Assistant utilizes many other components of the PhariaAI stack. Depending on which features of Assistant are used this includes
- Inference (for LM completions)
- Kernel (hosting AI skills)
- Data Platform & Document Index (for any document processing)
- OS (hosting PhariaAI applications)
Please make sure these components are enabled and configured with sufficient resources to ensure smooth operation.
In most scenarios with multiple concurrent users where a quick response time is desired, the inference resources will need to be scaled up accordingly.
For Assistant to serve 100 concurrent requests with a good user experience we recommend two inference workers per model.
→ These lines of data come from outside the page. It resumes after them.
Ga 6.118 8.639 3.08
O 0.908 10.662 3.167
Ga 3.797 10.578 3.346
In 8.205 3.945 3.549
O 12.413 8.372 3.451
O 3.474 12.435 3.535
O 11.295 11.159 3.602
In 6.963 11.76 3.797
O 10.243 3.548 3.868
Zn 1.423 8.831 3.89
Ga 11.006 7.275 4.022
O 9.328 7.961 4.003
O 0.14 0.19 4.098
Ga 0.116 2.03 4.216
Zn 1.522 12.262 4.191
In 9.652 10.061 4.346
O 5.814 1.318 4.45
Zn 2.242 4.474 4.411
O 6.976 5.224 4.591
O 3.373 9.265 4.552
Zn 11.918 12.752 4.612
O 1.722 2.659 4.812
O 6.352 8.188 4.824
Zn 4.353 0.072 4.936
O 10.365 0.463 4.993
Zn 7.863 6.921 4.995
In 4.456 7.379 4.968
O 8.358 2.612 5.202
O 8.528 11.643 5.153
Ga 10.269 2.33 5.279
O 3.997 5.351 5.296
O 12.224 2.526 5.428
O 5.635 12.046 5.399
O 1.175 5.586 5.742
O 11.399 6.751 5.726
O 0.963 8.751 5.711
Ga 6.908 1.814 5.854
Zn 5.843 4.741 6.042
O 2.179 11.698 6.029
Ga 9.247 13.029 6.121
In 13.331 7.122 6.161
O 10.392 9.525 6.219
O 12.416 11.774 6.341
Zn 1.983 1.9 6.534
O 3.563 0.833 6.553
In 2.625 9.636 6.635
O 7.67 0.354 6.732
O 8.495 6.706 6.758
O 5.806 2.784 6.979
In 2.806 5.562 7.005
O 3.6 7.678 6.957
Zn 10.07 7.736 6.98
Ga 6.418 12.368 7.008
Ga 11.093 10.865 7.201
O 10.266 2.228 7.254
F 2.824 3.503 7.449
In 0.652 12.19 7.382
O 0.569 0.967 7.507
In 12.415 2.344 7.47
Zn 3.519 12.48 7.586
O 10.039 12.323 7.66
O 5.826 5.572 7.827
Ga 4.634 1.561 7.969
O 7.237 11.133 8.022
O 3.971 10.545 8.078
O 13.012 7.527 8.22
O 1.139 10.11 8.245
O 5.281 13.235 8.156
In 7.469 6.88 8.496
O 12.938 3.993 8.623
Ga 9.276 2.216 8.791
Zn 6.249 3.931 8.758
O 11.513 9.989 8.785
O 2.245 6.089 8.869
O 9.481 7.937 8.928
O 1.975 12.586 8.944
O 6.034 8.242 9.039
Ga 13.18 9.193 8.982
Zn 5.859 10.161 8.989
Zn 8.525 12.116 8.997
In 4.152 7.436 9.087
In 0.073 5.85 9.29
O 7.595 2.649 9.374
O 12.162 1.625 9.48
Zn 11.037 0.019 9.589
Zn 0.509 0.535 9.615
O 9.158 0.484 9.715
In 2.645 10.69 9.77
Ga 10.071 9.393 9.86
O 12.591 12.429 9.932
O 10.066 3.304 10.052
Ga 11.876 3.451 10.145
O 8.162 5.787 10.175
O 5.303 4.008 10.402
O 11.712 5.519 10.381
O 3.28 8.846 10.405
O 9.214 10.932 10.369
In 4.206 2.27 10.504
Zn 2.486 5.254 10.67
In 9.96 6.57 10.767
O 0.037 9.457 10.772
O 5.961 10.986 10.758
O 2.324 3.382 10.853
Zn 8.336 4.03 10.861
O 4.017 6.429 10.998
O 5.685 0.678 11.151
In 7.695 1.177 11.23
O 0.801 6.139 11.245
O 3.291 12.053 11.264
O 1.127 0.889 11.439
O 10.451 8.486 11.383
Ga 5.098 12.426 11.454
In 12.703 11.247 11.582
O 12.845 3.423 11.773
Zn 0.645 7.982 11.895
Ga 1.074 2.667 11.97
Ga 3.649 7.947 12.119
Ga 9.24 11.401 12.148
In 4.904 4.833 12.227
O 7.993 2.871 12.316
Ga 1.99 12.92 12.25
In 12.456 5.444 12.432
Zn 6.15 10.085 12.445
O 8.431 13.032 12.49
O 10.967 11.02 12.647
O 4.371 2.836 12.657
O 10.324 5.654 12.694
O 5.265 8.495 12.834
O 0.883 11.582 12.82
O 2.126 8.586 12.933
O 12.552 7.493 13.086
Zn 11.278 9.039 13.114
O 6.548 5.344 13.308
O 7.995 10.478 13.264
O 5.468 11.994 13.272

A periodic cell (24 Ga, 24 In, 96 O and 24 Zn atoms), relaxed in r2SCAN:
168
Lattice="13.4327 0 0 0 13.4327 0 0 0 13.4327" pbc="T T T"
O 3.866 6.251 0.106
O 1.682 2.774 0.413
Zn 7.547 3.786 0.53
Zn 7.286 12.528 0.483
Ga 3.413 2.072 0.596
O 13.43 5.28 0.836
In 5.774 6.952 0.77
In 1.544 9.974 0.835
In 9.757 6.35 1.021
O 10.012 8.39 0.965
O 12.858 9.669 0.992
Ga 8.531 9.396 1.272
In 4.228 12.659 1.394
O 3.342 10.704 1.475
Ga 1.016 4.012 1.636
In 13.116 7.293 1.577
O 8.612 4.922 1.75
O 7.287 8.079 1.694
Zn 2.984 6.575 1.801
O 4.289 1.353 2.026
O 7.086 2.791 2.165
O 1.611 7.921 2.152
O 6.545 13.128 2.194
O 11.377 6.114 2.518
O 2.339 4.869 2.559
Ga 6.005 1.482 2.681
O 13.22 3.16 2.748
O 4.743 7.374 2.701
O 8.481 10.519 2.689
Ga 12.579 10.176 2.756
O 5.659 10.342 2.826
Zn 11.695 4.255 2.987
Ga 6.167 8.603 3.061
O 0.928 10.64 3.054
Ga 3.87 10.549 3.253
O 12.457 8.378 3.384
O 3.451 12.398 3.449
In 8.21 3.971 3.541
O 11.341 11.167 3.594
In 7.023 11.702 3.7
Zn 1.463 8.836 3.84
O 10.254 3.599 3.919
O 0.104 0.167 4.006
Ga 11.076 7.268 3.989
O 9.39 7.955 3.99
Zn 1.484 12.239 4.073
Ga 0.122 1.996 4.174
In 9.711 10.053 4.346
Zn 2.277 4.455 4.404
O 5.689 1.291 4.483
O 3.42 9.298 4.499
O 7.033 5.286 4.602
Zn 11.893 12.769 4.619
O 1.768 2.59 4.761
O 6.401 8.219 4.823
Zn 4.318 13.299 4.898
O 10.304 0.433 5.011
Zn 7.932 6.972 4.975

Depending on the user base 100 concurrent requests might translate to between 1,000 and 10,000 users.
We strongly recommend reviewing our Models recommendations for PhariaAssistant for guidance on selecting appropriate models.
Quick Reference
Component | Minimum CPU | Minimum Memory | Recommended Storage |
---|---|---|---|
PhariaAssistant (UI) | 100m | 256Mi | - |
PhariaAssistant API | 500m | 4Gi | - |
Database (PostgreSQL) | 1 CPU | 1Gi | 60 GiB |
Detailed Requirements
PhariaAssistant (UI)
- CPU: 100m cores
- Memory: 256Mi
- Scaling: Horizontal scaling recommended with increasing user base. In our experience a single pod with the mentioned specs can serve 100 concurrent requests.
PhariaAssistant API
- CPU: 500m cores
- Memory: 4Gi
- Scaling: Horizontal scaling recommended with increasing user base. In our experience a single pod with the mentioned specs can serve 100 concurrent requests.
Database (PostgreSQL)
- CPU: 1-2 cores
- Memory: 1-2Gi
- Storage: We recommend to allocate at least 1MiB of storage per user per day for storing traces, feedback and other application data. (This will be less when disabling trace collection.)